## TASK TO CARRY OUT
Please quote exactly the lines below from the line containing "modulus B 159 GPa" to the line containing "modulus B 151 GPa", both lines included, and nothing else.

## EXTRACTED RECORDS
★ ★ ★ ★ ★

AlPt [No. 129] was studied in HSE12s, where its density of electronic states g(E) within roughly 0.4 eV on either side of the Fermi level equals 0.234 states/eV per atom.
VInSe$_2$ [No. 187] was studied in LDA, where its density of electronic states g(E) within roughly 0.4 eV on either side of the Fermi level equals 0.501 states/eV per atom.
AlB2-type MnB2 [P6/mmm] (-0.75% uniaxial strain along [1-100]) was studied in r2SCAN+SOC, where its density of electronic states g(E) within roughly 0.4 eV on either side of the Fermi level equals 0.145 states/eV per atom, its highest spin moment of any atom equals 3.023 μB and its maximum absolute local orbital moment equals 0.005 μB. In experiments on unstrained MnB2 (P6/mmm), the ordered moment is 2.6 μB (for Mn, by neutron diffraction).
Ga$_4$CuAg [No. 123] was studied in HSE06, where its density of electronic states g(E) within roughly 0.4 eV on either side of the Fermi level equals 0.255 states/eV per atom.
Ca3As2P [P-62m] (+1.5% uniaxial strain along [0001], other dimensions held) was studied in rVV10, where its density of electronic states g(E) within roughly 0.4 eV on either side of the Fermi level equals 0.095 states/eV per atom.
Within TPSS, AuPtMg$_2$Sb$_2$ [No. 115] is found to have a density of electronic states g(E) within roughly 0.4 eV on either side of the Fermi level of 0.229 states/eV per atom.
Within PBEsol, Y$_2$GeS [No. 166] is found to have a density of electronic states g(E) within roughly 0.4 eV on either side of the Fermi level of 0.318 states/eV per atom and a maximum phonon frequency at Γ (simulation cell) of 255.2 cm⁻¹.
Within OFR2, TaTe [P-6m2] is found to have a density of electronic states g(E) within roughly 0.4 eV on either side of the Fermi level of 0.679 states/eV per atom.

★ ★ ★ ★ ★

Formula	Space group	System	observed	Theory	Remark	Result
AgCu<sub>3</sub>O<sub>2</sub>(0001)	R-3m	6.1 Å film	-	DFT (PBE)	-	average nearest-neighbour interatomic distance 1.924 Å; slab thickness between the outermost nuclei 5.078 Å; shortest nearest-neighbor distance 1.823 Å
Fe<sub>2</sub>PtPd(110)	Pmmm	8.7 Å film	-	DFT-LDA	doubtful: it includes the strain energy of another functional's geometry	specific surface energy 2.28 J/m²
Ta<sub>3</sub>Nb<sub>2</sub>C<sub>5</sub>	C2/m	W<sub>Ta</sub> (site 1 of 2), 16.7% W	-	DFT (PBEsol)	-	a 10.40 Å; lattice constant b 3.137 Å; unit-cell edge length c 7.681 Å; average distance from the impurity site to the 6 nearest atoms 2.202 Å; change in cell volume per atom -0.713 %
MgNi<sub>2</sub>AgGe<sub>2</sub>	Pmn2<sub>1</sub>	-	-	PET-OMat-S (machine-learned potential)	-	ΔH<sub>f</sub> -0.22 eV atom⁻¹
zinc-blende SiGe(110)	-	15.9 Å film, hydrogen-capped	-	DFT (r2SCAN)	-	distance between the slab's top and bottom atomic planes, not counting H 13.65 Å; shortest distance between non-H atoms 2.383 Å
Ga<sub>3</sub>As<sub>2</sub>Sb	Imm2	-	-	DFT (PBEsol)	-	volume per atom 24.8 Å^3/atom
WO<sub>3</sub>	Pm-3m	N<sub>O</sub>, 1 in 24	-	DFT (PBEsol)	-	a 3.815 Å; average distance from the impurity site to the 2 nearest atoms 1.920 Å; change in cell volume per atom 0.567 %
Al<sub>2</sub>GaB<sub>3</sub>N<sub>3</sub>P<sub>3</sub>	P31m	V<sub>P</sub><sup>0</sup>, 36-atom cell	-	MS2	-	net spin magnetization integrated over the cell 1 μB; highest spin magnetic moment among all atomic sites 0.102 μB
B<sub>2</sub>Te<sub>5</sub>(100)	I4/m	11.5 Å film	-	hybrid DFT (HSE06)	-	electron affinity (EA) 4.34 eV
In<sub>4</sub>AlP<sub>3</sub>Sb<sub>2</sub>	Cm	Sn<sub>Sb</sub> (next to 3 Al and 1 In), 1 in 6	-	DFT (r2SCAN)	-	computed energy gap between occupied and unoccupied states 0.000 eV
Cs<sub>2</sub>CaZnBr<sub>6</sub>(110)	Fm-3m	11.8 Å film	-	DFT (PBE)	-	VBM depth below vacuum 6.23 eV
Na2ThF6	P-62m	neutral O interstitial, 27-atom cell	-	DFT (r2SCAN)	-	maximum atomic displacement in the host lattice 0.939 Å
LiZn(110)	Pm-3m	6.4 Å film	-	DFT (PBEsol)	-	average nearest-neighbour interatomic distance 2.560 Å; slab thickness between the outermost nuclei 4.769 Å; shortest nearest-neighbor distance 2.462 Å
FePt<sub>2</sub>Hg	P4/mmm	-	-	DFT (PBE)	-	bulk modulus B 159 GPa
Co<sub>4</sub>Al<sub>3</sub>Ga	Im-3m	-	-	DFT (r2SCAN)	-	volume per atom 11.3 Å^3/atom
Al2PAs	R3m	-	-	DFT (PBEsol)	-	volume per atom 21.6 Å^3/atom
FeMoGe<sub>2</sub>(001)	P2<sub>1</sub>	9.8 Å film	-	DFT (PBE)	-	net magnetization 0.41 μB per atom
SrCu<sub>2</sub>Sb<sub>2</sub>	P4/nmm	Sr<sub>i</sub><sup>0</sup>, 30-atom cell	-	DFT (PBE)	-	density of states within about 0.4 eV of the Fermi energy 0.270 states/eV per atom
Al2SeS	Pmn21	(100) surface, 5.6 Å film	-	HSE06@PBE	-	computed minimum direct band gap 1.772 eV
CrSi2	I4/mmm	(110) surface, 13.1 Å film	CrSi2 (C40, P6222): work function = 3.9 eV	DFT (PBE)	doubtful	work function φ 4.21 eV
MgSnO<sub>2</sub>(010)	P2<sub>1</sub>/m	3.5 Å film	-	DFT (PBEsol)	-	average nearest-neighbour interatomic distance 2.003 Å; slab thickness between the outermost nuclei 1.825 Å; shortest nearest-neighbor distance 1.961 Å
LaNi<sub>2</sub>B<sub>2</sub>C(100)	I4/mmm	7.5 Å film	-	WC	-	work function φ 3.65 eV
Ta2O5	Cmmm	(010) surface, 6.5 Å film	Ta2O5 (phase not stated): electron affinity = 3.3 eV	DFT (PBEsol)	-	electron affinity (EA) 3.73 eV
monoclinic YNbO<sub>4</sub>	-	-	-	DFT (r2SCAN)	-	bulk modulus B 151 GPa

★ ★ ★ ★ ★

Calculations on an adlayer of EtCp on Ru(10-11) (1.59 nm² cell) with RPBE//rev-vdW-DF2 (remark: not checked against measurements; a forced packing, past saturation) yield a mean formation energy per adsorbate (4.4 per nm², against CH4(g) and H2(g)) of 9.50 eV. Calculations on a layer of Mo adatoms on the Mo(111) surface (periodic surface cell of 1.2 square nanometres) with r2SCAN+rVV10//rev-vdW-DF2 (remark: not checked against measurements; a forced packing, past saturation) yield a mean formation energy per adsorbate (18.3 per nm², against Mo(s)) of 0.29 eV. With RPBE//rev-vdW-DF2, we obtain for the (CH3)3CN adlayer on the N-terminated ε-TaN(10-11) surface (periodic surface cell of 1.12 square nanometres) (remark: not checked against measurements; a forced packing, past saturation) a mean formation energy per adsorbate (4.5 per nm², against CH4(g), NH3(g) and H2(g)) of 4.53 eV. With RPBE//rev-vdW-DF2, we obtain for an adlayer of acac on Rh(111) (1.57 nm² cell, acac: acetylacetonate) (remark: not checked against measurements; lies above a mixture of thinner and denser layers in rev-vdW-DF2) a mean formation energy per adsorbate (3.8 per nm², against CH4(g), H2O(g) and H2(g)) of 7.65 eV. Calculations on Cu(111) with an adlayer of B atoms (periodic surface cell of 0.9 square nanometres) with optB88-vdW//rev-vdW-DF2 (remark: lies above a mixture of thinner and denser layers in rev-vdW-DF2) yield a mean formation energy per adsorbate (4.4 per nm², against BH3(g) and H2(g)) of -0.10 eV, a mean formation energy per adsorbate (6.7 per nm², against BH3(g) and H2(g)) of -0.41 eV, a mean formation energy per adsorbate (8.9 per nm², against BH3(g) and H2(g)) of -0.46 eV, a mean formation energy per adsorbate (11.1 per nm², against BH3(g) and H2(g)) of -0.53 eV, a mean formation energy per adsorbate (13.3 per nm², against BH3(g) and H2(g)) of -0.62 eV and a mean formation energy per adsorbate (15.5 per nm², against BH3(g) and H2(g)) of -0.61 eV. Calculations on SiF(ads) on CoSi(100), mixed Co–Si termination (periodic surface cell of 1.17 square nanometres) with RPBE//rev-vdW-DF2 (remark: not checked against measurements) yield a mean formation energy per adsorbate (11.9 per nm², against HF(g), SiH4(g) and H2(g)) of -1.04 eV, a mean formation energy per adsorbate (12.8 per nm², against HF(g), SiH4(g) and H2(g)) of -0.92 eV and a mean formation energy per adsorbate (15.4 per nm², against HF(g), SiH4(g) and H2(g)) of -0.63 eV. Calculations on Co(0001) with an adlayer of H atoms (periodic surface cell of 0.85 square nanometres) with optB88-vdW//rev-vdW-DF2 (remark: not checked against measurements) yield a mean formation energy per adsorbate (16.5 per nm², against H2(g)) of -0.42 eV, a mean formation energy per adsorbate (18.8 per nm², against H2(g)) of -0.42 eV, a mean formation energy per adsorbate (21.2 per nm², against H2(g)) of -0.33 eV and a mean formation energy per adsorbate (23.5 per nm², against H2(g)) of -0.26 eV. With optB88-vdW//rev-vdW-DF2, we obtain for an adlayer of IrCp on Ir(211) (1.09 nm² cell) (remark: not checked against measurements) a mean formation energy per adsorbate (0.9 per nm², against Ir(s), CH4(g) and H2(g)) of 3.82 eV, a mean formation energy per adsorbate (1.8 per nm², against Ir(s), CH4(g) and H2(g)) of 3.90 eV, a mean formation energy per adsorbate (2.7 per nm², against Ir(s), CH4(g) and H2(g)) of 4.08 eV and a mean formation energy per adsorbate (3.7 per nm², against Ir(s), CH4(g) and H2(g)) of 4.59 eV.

★ ★ ★ ★ ★

## THE ANSWER
FePt<sub>2</sub>Hg	P4/mmm	-	-	DFT (PBE)	-	bulk modulus B 159 GPa
Co<sub>4</sub>Al<sub>3</sub>Ga	Im-3m	-	-	DFT (r2SCAN)	-	volume per atom 11.3 Å^3/atom
Al2PAs	R3m	-	-	DFT (PBEsol)	-	volume per atom 21.6 Å^3/atom
FeMoGe<sub>2</sub>(001)	P2<sub>1</sub>	9.8 Å film	-	DFT (PBE)	-	net magnetization 0.41 μB per atom
SrCu<sub>2</sub>Sb<sub>2</sub>	P4/nmm	Sr<sub>i</sub><sup>0</sup>, 30-atom cell	-	DFT (PBE)	-	density of states within about 0.4 eV of the Fermi energy 0.270 states/eV per atom
Al2SeS	Pmn21	(100) surface, 5.6 Å film	-	HSE06@PBE	-	computed minimum direct band gap 1.772 eV
CrSi2	I4/mmm	(110) surface, 13.1 Å film	CrSi2 (C40, P6222): work function = 3.9 eV	DFT (PBE)	doubtful	work function φ 4.21 eV
MgSnO<sub>2</sub>(010)	P2<sub>1</sub>/m	3.5 Å film	-	DFT (PBEsol)	-	average nearest-neighbour interatomic distance 2.003 Å; slab thickness between the outermost nuclei 1.825 Å; shortest nearest-neighbor distance 1.961 Å
LaNi<sub>2</sub>B<sub>2</sub>C(100)	I4/mmm	7.5 Å film	-	WC	-	work function φ 3.65 eV
Ta2O5	Cmmm	(010) surface, 6.5 Å film	Ta2O5 (phase not stated): electron affinity = 3.3 eV	DFT (PBEsol)	-	electron affinity (EA) 3.73 eV
monoclinic YNbO<sub>4</sub>	-	-	-	DFT (r2SCAN)	-	bulk modulus B 151 GPa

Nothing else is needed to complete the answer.